|Name||Folkestone, St Peter’s Church of England Primary School|
|Ofsted Inspection Rating||Good|
|Inspection Date||18 November 2015|
|Address||The Durlocks, Folkestone, Kent, CT19 6AL|
|Religious Character||Church of England|
|Number of Pupils||107 (47% boys 53% girls)|
|Number of Pupils per Teacher||15.1|
|Percentage Free School Meals||42.1%|
|Percentage English is Not First Language||7.5%|
|Pupils with SEN Support||28%|
|Catchment Area Information Available||Yes, our catchment area data is FREE|
|Last Distance Offered Information Available||No|
Information about this school
The school is smaller than the average-sized primary school. The proportion of pupils supported by the pupil premium is above that found in most schools. The pupil premium is additional government funding to support those pupils known to be eligible for free school meals and children who are looked after by the local authority. Most pupils are White British. The proportion of pupils who speak English as an additional language is below average. The proportion of pupils with disabilities and those who have special educational needs is above average. The school meets the government’s current floor standards, which set the minimum expectations for pupils’ attainment and progress by the end of Year 6. The school provides full-time early years provision in a Reception Year class. There is a breakfast club on site, which is managed by the school and was included in this inspection.

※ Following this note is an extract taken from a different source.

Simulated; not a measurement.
{"formula": "La2O2(SO4)", "space_group": "C2/c", "property": "relaxed structure and ground state", "method": {"name": "PBE", "program": "dft", "in_general": "The crystal is relaxed with density functional theory in a plane-wave PAW code, using PBE, a GGA functional, with spin. DFT starts from a learned potential's guess (PET-MAD or PET-OMat) where that lies near the starting structure, and from the starting structure too where the guess goes far. A few collinear magnetic orders are tried wherever a moment survives, and the relaxation keeps the starting symmetry unless such an order lowers it. All this is at 0 K, for perfectly ordered crystals, without zero-point energy, spin–orbit coupling, a Hubbard U or long-range dispersion forces."}, "structure": {"cell": {"a": 14.494, "b": 4.321, "c": 8.458, "beta": 107.12}, "sites": [["La", "8f", 0.1681, 0.0047, 0.0839], ["S", "4e", 0, 0.4399, 0.25], ["O", "8f", 0.0008, 0.2362, 0.3944], ["O", "8f", 0.0892, 0.3679, 0.7937], ["O", "8f", 0.2476, 0.487, 0.6239]], "relaxed_in": "PBE", "starting_structure": "a calculated one from the Materials Project", "before_relaxation": {"space_group": "C2/c", "cell": {"a": 14.371, "b": 4.28, "c": 8.373, "beta": 107.07}, "sites": [["La", "8f", 0.1673, 0.0059, 0.0836], ["S", "4e", 0, 0.442, 0.25], ["O", "8f", 0.0009, 0.2387, 0.3939], ["O", "8f", 0.0887, 0.3661, 0.7932], ["O", "8f", 0.2473, 0.4868, 0.6236]]}}, "values": {"volume_Å3_per_atom": 14.06, "density_g_per_cm3": 5.33, "formation_energy_eV_per_atom": -2.703, "band_gap_eV": 4.7, "least_direct_gap_eV": 4.86, "magnetic_order": "none"}, "notes_on_the_results": {"notes": ["Relaxed La₂O₂(SO₄): space group C2/c, 18 atoms in the primitive cell, 14.06 Å³ per atom, 5.33 g/cm³", "Neighbours: La has 8 O at 2.39 to 2.87 Å [1 more O at 3.41 Å]. S has 4 O (2 at 1.49 and 2 at 1.50 Å). O1 has 1 S at 1.50 Å and 2 La at 2.69 and 2.70 Å. O2 has 1 S at 1.49 Å and 2 La at 2.85 and 2.87 Å. O3 has 4 La at 2.39 to 2.46 Å. The shortest La–La distance is 3.76 Å.", "Formation energy: −2.703 eV per atom, from double hcp La (space group P6_3/mmc), orthorhombic S₈ (space group Fddd) and O₂ molecules.", "Magnetism: no moments survive from a start with parallel spins.", "Band gap (PBE): 4.70 eV, indirect, from a point near k = (0.44, 0.31, −0.33) to Γ. The least direct gap is 4.86 eV, at a point near k = (0.46, 0.33, −0.24). Here k is in the reciprocal axes of the conventional cell."]}, "run_times": {"this_calculation": ["PBE single point, 2 runs (18 atoms): 32 s (36 k-points, spin-polarised) and 46 s (144 k-points) on 4 vCPUs (Intel Xeon).", "PBE relaxation (18 atoms, 36 k-points, 7 steps): 27 s on 4 vCPUs (Intel Xeon).", "PBE single point with band energies (18 atoms, 36 k-points, bands at 99 k-points): 9 s on 16 vCPUs (AMD EPYC).", "PBE single point with band energies, 2 runs (18 atoms, 36 k-points): 9 s (bands at 15 k-points) and 35 s (bands at 45 k-points) on 4 vCPUs.", "Together these used 12 vCPU-minutes."]}}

Summary of key findings for parents and pupils
This is a good school St Peter’s is a welcoming, friendly and hardworking place for pupils to learn and play in. The headteacher provides strong leadership. She is well supported by other leaders, governors and all members of staff. Teaching, including the use of assessment, has improved substantially since the previous inspection and is consistently good. As a result, pupils’ progress has quickened across the school. Pupils make good progress in reading, writing and mathematics. Pupils achieve levels of attainment which are in line with national averages at the end of Year 6. They are well prepared with the academic and personal skills needed for the next stage of their education. The teaching of phonics (the sounds letters make) is particularly effective, giving pupils a secure grounding in the basic skills needed to read and write confidently. Pupil premium funding is used effectively to ensure disadvantaged pupils achieve well. Children make good progress during early years because teaching is effective. Positive relationships ensure children feel settled and secure. The role governors play in the school’s development has improved dramatically. They provide good levels of support and challenge for leaders. Leaders use primary sports funding well to inspire pupils to participate in activities and to develop their fitness. Pupils are polite and well behaved. Robust safeguarding arrangements ensure they are safe. It is not yet an outstanding school because : Recent revisions to the curriculum are not yet fully established. Disadvantaged pupils’ attendance is slightly lower than that of other pupils in the school. Pupils do not always present their work neatly and the quality of their handwriting is variable.